At the outbreak of WWII, Wilson was drafted into civil service in the war cabinet, then as head of statistics and economics at the Ministry of Fuel and Power. In 1945, he was elected to the House of Commons for the Labour party. Two years later, at the age of 31, he was appointed as President of the Board of Trade, making him the youngest cabinet member in Britain since 1792.

From 1955 to 1961 he served as chancellor in the Shadow Cabinet (a political group in the British government formed by members of the minority party to examine the actions of the Cabinet and offer alternatives), then as Shadow Foreign Secretary from 1961 to 1963. In 1964, he was elected Prime Minister for the first time.

Wilson as Prime Minister

While Wilson's two stints as PM (from 1964 to 1970, and from 1974 to 1976) were marked by liberalizing forces in the U.K., his time in office was also plagued by thorny economic and social issues.

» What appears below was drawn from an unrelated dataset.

# Output of a DFT surrogate

We ran ML-DFT (r2SCAN) on a single Te ↔ Mg site swap in CaMgTe2O7 [Ama2] (charge: 0) and found that its energy to exchange two nearby atoms is 2.8 eV. We ran ML-r²SCAN+rVV10 on Y and Bi on each other's sites in YBiPdSe3 [Cmcm] (charge: 0) and found that its energy to exchange two nearby atoms is 0.5 eV. We ran ML-DFT (r2SCAN) on a single Dy ↔ Te site swap in Dy2TeO6 [P212121] (charge: 0) and found that its energy to exchange two nearby atoms is 4.0 eV. When a single Ga ↔ Ag site swap in Sm4AgGa12 [Im-3m] (charge: 0) is calculated with ML-DFT (r2SCAN), the energy to exchange two nearby atoms is 0.5 eV. When a single B ↔ Ta site swap in TaB2 [P6/mmm] (charge: 0) is calculated with ML-DFT (r2SCAN), the energy to exchange two nearby atoms is 8.6 eV. When a single Rh ↔ Y site swap in LiRhY4S8 [Cm] (charge: 0) is calculated with ML-DFT (r2SCAN), the energy to exchange two nearby atoms is 1.8 eV. When Sn and Zr on each other's sites in LaZrSn [P4/nmm] (charge: 0) is calculated with ML-DFT (r2SCAN), the energy to exchange two nearby atoms is 2.3 eV. We ran ML-DFT (r2SCAN) on a single Sn ↔ Ti site swap in TiSnP2 [I-42d] (charge: 0) and found that its energy to exchange two nearby atoms is 1.5 eV. We ran ML-DFT (r2SCAN) on a single Fe ↔ Bi site swap in Fe3Bi2 [R-3m] (charge: 0) and found that its energy to exchange two nearby atoms is 2.4 eV. We ran ML-DFT (r2SCAN) on a single Ba ↔ Te site swap in Ba2TeO5 [Pnma] (charge: 0) and found that its energy to exchange two nearby atoms is 6.7 eV. When a single Sr ↔ Ta site swap in Sr5Ta4O15 [P-3m1] (charge: 0) is calculated with ML-DFT (r2SCAN), the energy to exchange two nearby atoms is 4.1 eV. We ran ML-r²SCAN+U on a single Cr ↔ Mn site swap in Ca2MnCrO6 [P-1] (charge: 0) and found that its energy to exchange two nearby atoms is -0.1 eV. When Al and Ti on each other's sites in AlTi7N8 [Fm-3m] (charge: 0) is calculated with ML-DFT (r2SCAN), the energy to exchange two nearby atoms is -0.5 eV. We ran ML-DFT (r2SCAN) on Pd and Zn on each other's sites in Ba2Zn4GaPd3 [Cmc21] (charge: 0) and found that its energy to exchange two nearby atoms is 0.3 eV. We ran ML-DFT (r2SCAN) on a single Mg ↔ Sc site swap in Sc2Mg3Cu2 [Cmmm] (charge: 0) and found that its energy to exchange two nearby atoms is 0.7 eV. We ran ML-DFT (r2SCAN) on a single Ta ↔ Hf site swap in Hf7TaC8 [Immm] (charge: 0) and found that its energy to exchange two nearby atoms is 0.0 eV. When a single Sr ↔ Ge site swap in LaSrGe3 [I4mm] (charge: 0) is calculated with ML-DFT (r2SCAN), the energy to exchange two nearby atoms is 2.6 eV. When Pd and Sc on each other's sites in Sc6Pd5Zn [Cmmm] (charge: 0) is calculated with ML-DFT (r2SCAN), the energy to exchange two nearby atoms is 1.7 eV. We ran ML-DFT (r2SCAN) on Si and Zn on each other's sites in Sr2ZnSi2O7 [P-421m] (charge: 0) and found that its energy to exchange two nearby atoms is 1.9 eV. We ran ML-DFT (r2SCAN) on a single Mg ↔ Sc site swap in Y2ScMgO [P4/mmm] (charge: 0) and found that its energy to exchange two nearby atoms is 0.8 eV. We ran ML-DFT (r2SCAN) on Hf and Te on each other's sites in Hf2Te [P63/mmc] (charge: 0) and found that its energy to exchange two nearby atoms is 4.5 eV. When a single Zn ↔ Sn site swap in ZnSn(BO3)2 [R-3] (charge: 0) is calculated with ML-DFT (r2SCAN), the energy to exchange two nearby atoms is 1.5 eV. We ran ML-DFT (r2SCAN) on a single Zr ↔ Hf site swap in Hf2ZrNbN [P4/mmm] (charge: 0) and found that its energy to exchange two nearby atoms is 0.1 eV. When Mn and Mg on each other's sites in MgMn2O4 [P-3m1] (charge: 0) is calculated with ML-r²SCAN+U, the energy to exchange two nearby atoms is 0.8 eV.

His government supported technological development and worked with MPs to ease laws around censorship and the criminalization homosexuality as well as abolishing capital punishment, and pushing back against the discrimination of women and minorities with legislation like the Equal Pay Act.

In 1969, they helped to establish the Open University, which allowed for flexible part-time study to help more British citizens earn college degrees. Wilson would later call the Open University his greatest achievement as Prime Minister.

the crown

However, the U.K. was also suffering from major financial problems, with a £400 million deficit when he took office and a rash of union strikes. He took deflationary measures to try and get the economy under control, cutting public spending and freezing wages, but by 1967, he found himself with no choice but to devalue the pound; it would take two years before the economy began to noticeably recover from the ensuing slump.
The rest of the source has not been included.